Third District Judge Randall Skanchy gave Bowen a suspended prison sentence of 1 to 15 years, but ordered her to spend 180 days in jail, as part of a 36-month probation, with a hearing to be held later to fix an amount of restitution.
Bowen told Skanchy she regretted what had happened but she blamed Wolper for the troubles at Fox Hollow and state investigator Rex Ashdown for what she claimed was a bungled investigation.
"I am sorry for what happened," Bowen said. "I'm sorry for a lot of reasons. I'm sorry for a lot of people, but nothing I did was done in malicious way to get money from anyone. In fact it was just the opposite."

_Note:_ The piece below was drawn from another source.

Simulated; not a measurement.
{"formula": "AlVW2O8", "space_group": "P2/c", "property": "surface energy and band edges", "of": {"face": "(0 1 0)", "termination": "4 O, with AlV at 0.14 Å beneath it as cut"}, "method": {"name": "r²SCAN+U (U = 1 eV on V and 3 eV on W) on a slab, with HSE06 for the band edges that are marked so", "program": "dft", "known_error": "Magnets with a gap are untested, and on ten faces of other crystals ionisation energies were on average 0.8 eV too low in r²SCAN and 0.4 eV off in HSE06, and up to 1.7 and 1.1 too low. No slab in those tests had a U."}, "notes": ["The slab was started in the crystal's magnetic order, and no other was tried at the face.", "The band edges are the crystal's own, and leave out the face's states in the gap.", "The moments are sizes, for each element's outermost atoms, however deep those lie. Each is within a sphere whose radius is about 0.4 of its atom's shortest bond, so a change in that bond at the face changes the value by that alone.", "The cut breaks 8.7 Al–O (1.98 Å) and 8.7 V–O (1.99 Å) bonds per nm², for the two new faces together.", "The slab is bare and stoichiometric. A learned potential (PET-OMat) chose its cut and starting positions, from which r²SCAN+U relaxed it, with its middle held. A reconstruction may have been missed.", "The values leave out spin–orbit coupling.", "The remaining notes are on the crystal's structure and ground state.", "The gap in r²SCAN+U may be too narrow, but a U on Mo or W can also open a gap in a crystal that is really a metal.", "The magnetic orders were compared without spin–orbit coupling, which is strong on W, and can change which is lowest.", "r²SCAN+U can choose the wrong magnetic order, or give one to a crystal that really has none."], "caution": "Some of these results are doubtful; see the notes after them.", "structure": {"cell": {"a": 5.037, "b": 5.452, "c": 10.363, "beta": 118.65}, "sites": [["Al", "2e", 0, 0.1558, 0.25], ["V", "2f", 0.5, 0.8564, 0.25], ["W", "4g", 0.2582, 0.3354, 0.002], ["O", "4g", 0.2007, 0.3754, 0.6066], ["O", "4g", 0.2121, 0.1268, 0.1416], ["O", "4g", 0.2627, 0.12, 0.866], ["O", "4g", 0.297, 0.3752, 0.3792]], "relaxed_in": "r²SCAN+U (U = 1 eV on V and 3 eV on W)", "starting_structure": "a calculated one from the Materials Project", "slab": {"atoms": 96, "thickness_A": 21.8, "surface_cell": {"a": 5.04, "b": 9.09, "gamma": 89.6}}}, "values": {"surface_energy_J_per_m2": 1.22, "ionisation_energy_eV": 4.89, "electron_affinity_eV": 3.6, "ionisation_energy_hse06_eV": 4.76, "electron_affinity_hse06_eV": 3.28, "gap_at_face_eV": 0.81, "filled_surface_states_above_valence_top_eV": 0.17, "empty_surface_states_below_conduction_bottom_eV": 0.3, "tensile_surface_stress_averaged_over_directions_N_per_m": 1.3, "outer_atoms_move_out_from_slab_middle_A": {"O": -0.01}, "moment_within_spheres_of_topmost_atoms_μB": {"V": 1.58, "W": 0.38}, "their_moment_within_spheres_in_the_crystal_μB": {"V": 1.57, "W": 0.4}}, "ground_state": {"method": "r²SCAN+U", "program": "dft", "energy_above_hull_meV_per_atom": 38, "magnetic_order": "antiferromagnetic"}, "notes_on_the_results": {"notes": ["Those differ slightly, which adds to the error of any difference between the runs, and can by itself fail a check.", "In HSE06 the crystal and the slab may have their open shells in different states, so its band edges are less sure.", "In the slab's middle, the orbitals that have a U started from the crystal's own filling. Near its faces they went on from a thinner slab's, which had started from that too. The free atoms were slightly shaken. Some or all of the outer V and W ions ended in another filling than the crystal's. The outer ions' other fillings weren't searched, and one may lie lower.", "The remaining notes are on the crystal's structure and ground state.", "A U works against bonds between atoms of Mo or W, and favours moments in their place. In this crystal, atoms of Mo or W have moments, and their polyhedra share edges or faces. Not all such neighbours really bond. But if these do, their moments, their couplings and the gap may be false, and a form with shorter bonds may be more stable. An oxide may also seem much more stable than it is: of 36 with such moments, the U lowered the energy above the hull in 28, and by over 100 meV per atom in 11."]}, "run_times": {"this_property": ["The learned potential PET-OMat, first guess at the structure, which DFT may not use (48 atoms): 13 s on 4 vCPUs (AMD EPYC).", "The learned potential PET-OMat, screening and relaxations of candidate slabs, 4 runs: from 2.0 min (at most 96 atoms, 1 face) to 14 min (at most 200 atoms, 10 faces) on 16 vCPUs, summing to 24 min.", "r²SCAN+U relaxation in a fixed cell, 3 runs (4 k-points, spin-polarised, cell with vacuum): from 19 min (192 atoms, 11 steps) to 29 min (192 atoms, 20 steps) on 32 vCPUs (Intel Xeon), summing to 73 min.", "r²SCAN+U relaxation in a fixed cell, 8 runs (spin-polarised): from 1.8 min (48 atoms, 24 k-points, 6 steps) to 22 min (96 atoms, 8 k-points, cell with vacuum, 12 steps) on 16 vCPUs (Intel Xeon), summing to 54 min.", "r²SCAN+U single point, 14 runs (spin-polarised): from 14 s (48 atoms, 36 k-points) to 20 min (288 atoms, 6 k-points, cell with vacuum) on 16 vCPUs (Intel Xeon), summing to 68 min.", "r²SCAN+U single point with band energies (288 atoms, 6 k-points, bands at 14 k-points, spin-polarised, cell with vacuum): 31 min on 32 vCPUs (Intel Xeon).", "r²SCAN+U single point with band energies, 2 runs (spin-polarised): 13 s (48 atoms, 16 k-points, bands at 1 k-point) and 7.1 min (96 atoms, 24 k-points, bands at 22 k-points, cell with vacuum) on 16 vCPUs (Intel Xeon).", "HSE06 single point, 2 runs (48 atoms, 16 k-points, spin-polarised): 2.2 to 3.5 min each on 16 vCPUs (Intel Xeon).", "PBEsol+U single point, 2 runs (48 atoms, 6 k-points, spin-polarised): 15 to 22 s each on 4 vCPUs (AMD EPYC).", "PBEsol+U search for the lowest filling of the orbitals (48 atoms, 6 k-points, spin-polarised, light settings): 4.9 min on 4 vCPUs (AMD EPYC).", "HSE06 single point, out of memory (192 atoms, 4 k-points, spin-polarised, cell with vacuum): 2.8 min on 16 vCPUs (Intel Xeon).", "HSE06 single point (48 atoms, 8 k-points, spin-polarised, cell with vacuum): 94 min on 16 vCPUs (Intel Xeon).", "Together these used 124 vCPU-hours.", "These runs were for 4 cuts of its faces together."]}}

Assistant Utah Attorney General Che Arguello asked for a prison sentence "because I don't think she understands or acknowledges what she's done is wrong."
But Arguello also seemed to acknowledge that the state had been remiss in not investigating Wolper. Arguello said he wanted to sit down with a former prosecutor on the case "and ask why this guy was not charged."
Bowen's defense attorney, Christopher Bown, also pointed a finger at Wolper, saying he had engaged in the same conduct Bowen was convicted of.
"She got convicted and he's free," Bown said.
Bowen was accused of failing to tell buyers of Fox Hollow lots back in 2007 and 2008 that there was no water to the lots and they couldn't get building permits. But she and others said Wolper had misled them and that city officials had broken their own policies when they allowed the developer to plat the subdivision and start selling lots.
The case against Bowen was filed in 2009.